Reproduce, character for character, the entries from their opening line through the line with "CuGaSSe (Cc), relaxed in AM05+U".

☆ ☆ ☆ ☆ ☆ ☆ ☆

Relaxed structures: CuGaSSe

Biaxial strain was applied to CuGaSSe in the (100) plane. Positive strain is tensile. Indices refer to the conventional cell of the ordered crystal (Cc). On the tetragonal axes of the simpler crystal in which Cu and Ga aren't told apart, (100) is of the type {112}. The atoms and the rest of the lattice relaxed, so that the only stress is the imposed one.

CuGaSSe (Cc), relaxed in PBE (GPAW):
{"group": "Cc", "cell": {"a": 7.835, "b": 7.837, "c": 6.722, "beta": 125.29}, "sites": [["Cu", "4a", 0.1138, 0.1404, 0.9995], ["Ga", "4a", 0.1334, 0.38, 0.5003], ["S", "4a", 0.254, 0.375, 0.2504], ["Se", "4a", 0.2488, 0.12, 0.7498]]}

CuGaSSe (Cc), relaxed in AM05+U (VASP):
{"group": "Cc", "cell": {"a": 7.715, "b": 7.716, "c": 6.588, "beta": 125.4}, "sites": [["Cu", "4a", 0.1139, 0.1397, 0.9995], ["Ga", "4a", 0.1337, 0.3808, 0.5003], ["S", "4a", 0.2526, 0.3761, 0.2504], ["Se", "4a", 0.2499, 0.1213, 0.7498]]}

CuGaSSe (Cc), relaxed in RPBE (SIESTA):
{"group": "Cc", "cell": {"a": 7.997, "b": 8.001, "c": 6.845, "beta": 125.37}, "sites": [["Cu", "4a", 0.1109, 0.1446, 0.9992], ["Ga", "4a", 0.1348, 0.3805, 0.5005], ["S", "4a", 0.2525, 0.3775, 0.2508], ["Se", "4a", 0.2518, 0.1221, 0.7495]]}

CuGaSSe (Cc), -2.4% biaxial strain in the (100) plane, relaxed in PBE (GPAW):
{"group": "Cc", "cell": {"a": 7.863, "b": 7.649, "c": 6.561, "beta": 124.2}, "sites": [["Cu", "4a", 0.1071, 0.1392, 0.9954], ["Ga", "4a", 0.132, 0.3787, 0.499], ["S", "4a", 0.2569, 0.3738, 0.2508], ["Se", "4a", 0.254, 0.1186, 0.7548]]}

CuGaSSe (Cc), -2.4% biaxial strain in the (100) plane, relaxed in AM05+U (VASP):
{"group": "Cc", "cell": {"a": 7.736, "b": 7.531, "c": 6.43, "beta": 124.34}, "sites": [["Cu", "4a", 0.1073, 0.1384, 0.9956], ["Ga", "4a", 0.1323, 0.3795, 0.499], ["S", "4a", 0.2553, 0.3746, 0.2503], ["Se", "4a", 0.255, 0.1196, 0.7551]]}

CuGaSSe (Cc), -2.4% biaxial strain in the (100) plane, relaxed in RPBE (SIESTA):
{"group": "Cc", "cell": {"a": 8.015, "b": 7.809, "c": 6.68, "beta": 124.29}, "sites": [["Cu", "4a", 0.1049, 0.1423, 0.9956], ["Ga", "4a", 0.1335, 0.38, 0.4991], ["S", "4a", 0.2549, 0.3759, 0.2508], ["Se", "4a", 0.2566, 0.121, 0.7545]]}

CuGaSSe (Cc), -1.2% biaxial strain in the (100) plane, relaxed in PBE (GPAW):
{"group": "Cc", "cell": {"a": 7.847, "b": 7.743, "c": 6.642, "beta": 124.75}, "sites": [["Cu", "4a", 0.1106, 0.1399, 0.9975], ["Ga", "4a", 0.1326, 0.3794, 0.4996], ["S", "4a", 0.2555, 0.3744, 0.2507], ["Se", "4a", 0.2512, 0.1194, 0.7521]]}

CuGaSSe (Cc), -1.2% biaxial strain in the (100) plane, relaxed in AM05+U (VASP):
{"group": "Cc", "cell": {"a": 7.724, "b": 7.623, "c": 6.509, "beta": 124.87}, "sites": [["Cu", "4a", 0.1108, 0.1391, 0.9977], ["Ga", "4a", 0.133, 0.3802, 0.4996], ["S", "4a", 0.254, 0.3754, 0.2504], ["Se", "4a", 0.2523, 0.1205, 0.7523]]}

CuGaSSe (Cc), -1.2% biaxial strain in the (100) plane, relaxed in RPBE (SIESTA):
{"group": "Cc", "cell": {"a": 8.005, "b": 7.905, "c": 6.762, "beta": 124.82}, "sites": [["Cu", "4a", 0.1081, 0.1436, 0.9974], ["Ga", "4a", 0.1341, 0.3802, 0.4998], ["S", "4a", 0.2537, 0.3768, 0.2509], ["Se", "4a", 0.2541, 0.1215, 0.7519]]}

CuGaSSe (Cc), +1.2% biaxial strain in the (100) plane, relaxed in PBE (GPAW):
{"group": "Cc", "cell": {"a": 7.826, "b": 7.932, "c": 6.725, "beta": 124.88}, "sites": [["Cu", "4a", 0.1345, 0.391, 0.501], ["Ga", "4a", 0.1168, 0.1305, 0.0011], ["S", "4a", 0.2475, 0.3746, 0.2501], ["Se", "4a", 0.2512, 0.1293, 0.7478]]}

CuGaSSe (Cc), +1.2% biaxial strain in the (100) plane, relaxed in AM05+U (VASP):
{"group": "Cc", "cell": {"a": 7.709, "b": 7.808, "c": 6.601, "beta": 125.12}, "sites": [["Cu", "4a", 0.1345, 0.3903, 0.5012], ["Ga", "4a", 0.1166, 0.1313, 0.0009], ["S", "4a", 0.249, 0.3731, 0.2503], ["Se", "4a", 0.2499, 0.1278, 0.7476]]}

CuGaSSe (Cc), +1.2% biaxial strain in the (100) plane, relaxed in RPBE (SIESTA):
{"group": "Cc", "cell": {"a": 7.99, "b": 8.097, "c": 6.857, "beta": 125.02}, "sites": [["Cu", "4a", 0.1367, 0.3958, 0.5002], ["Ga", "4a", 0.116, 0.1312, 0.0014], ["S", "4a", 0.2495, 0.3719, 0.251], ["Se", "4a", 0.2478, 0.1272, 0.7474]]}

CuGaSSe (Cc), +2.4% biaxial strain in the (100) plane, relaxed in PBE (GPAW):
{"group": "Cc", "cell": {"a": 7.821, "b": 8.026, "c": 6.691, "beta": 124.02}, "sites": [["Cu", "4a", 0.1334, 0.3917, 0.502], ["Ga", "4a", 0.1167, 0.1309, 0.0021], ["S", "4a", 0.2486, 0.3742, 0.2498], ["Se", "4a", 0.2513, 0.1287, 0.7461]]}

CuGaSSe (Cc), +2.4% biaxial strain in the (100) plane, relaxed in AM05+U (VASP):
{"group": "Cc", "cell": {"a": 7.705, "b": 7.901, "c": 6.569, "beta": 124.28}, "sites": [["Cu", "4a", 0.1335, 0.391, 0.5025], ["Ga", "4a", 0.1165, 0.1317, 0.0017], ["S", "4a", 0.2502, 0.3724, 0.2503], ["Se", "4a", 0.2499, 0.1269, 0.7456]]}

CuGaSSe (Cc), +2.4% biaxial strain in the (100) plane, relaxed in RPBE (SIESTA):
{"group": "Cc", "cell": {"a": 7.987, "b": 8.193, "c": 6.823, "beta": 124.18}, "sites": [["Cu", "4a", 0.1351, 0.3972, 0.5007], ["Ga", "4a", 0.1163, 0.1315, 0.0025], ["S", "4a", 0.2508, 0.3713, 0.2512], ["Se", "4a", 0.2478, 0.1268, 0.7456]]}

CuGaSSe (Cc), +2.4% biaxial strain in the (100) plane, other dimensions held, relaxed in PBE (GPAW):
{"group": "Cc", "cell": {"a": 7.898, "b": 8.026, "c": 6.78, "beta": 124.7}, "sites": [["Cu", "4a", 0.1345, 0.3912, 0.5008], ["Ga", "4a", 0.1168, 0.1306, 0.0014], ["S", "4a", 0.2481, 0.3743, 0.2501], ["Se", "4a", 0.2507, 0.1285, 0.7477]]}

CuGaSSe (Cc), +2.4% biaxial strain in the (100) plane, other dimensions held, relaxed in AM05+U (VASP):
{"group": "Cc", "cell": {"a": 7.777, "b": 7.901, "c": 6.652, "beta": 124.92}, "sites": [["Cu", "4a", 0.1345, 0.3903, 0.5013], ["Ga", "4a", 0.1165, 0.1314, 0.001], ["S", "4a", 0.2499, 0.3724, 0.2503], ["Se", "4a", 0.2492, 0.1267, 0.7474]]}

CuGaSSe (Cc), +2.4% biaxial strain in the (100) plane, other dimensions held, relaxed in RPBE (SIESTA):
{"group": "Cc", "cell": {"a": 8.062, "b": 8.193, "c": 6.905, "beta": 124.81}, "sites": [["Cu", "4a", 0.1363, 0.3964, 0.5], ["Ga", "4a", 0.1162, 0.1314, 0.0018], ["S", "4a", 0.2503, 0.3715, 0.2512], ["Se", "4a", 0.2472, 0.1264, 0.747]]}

☆ ☆ ☆ ☆ ☆ ☆ ☆

## Result of the task
Relaxed structures: CuGaSSe

Biaxial strain was applied to CuGaSSe in the (100) plane. Positive strain is tensile. Indices refer to the conventional cell of the ordered crystal (Cc). On the tetragonal axes of the simpler crystal in which Cu and Ga aren't told apart, (100) is of the type {112}. The atoms and the rest of the lattice relaxed, so that the only stress is the imposed one.

CuGaSSe (Cc), relaxed in PBE (GPAW):
{"group": "Cc", "cell": {"a": 7.835, "b": 7.837, "c": 6.722, "beta": 125.29}, "sites": [["Cu", "4a", 0.1138, 0.1404, 0.9995], ["Ga", "4a", 0.1334, 0.38, 0.5003], ["S", "4a", 0.254, 0.375, 0.2504], ["Se", "4a", 0.2488, 0.12, 0.7498]]}

CuGaSSe (Cc), relaxed in AM05+U (VASP):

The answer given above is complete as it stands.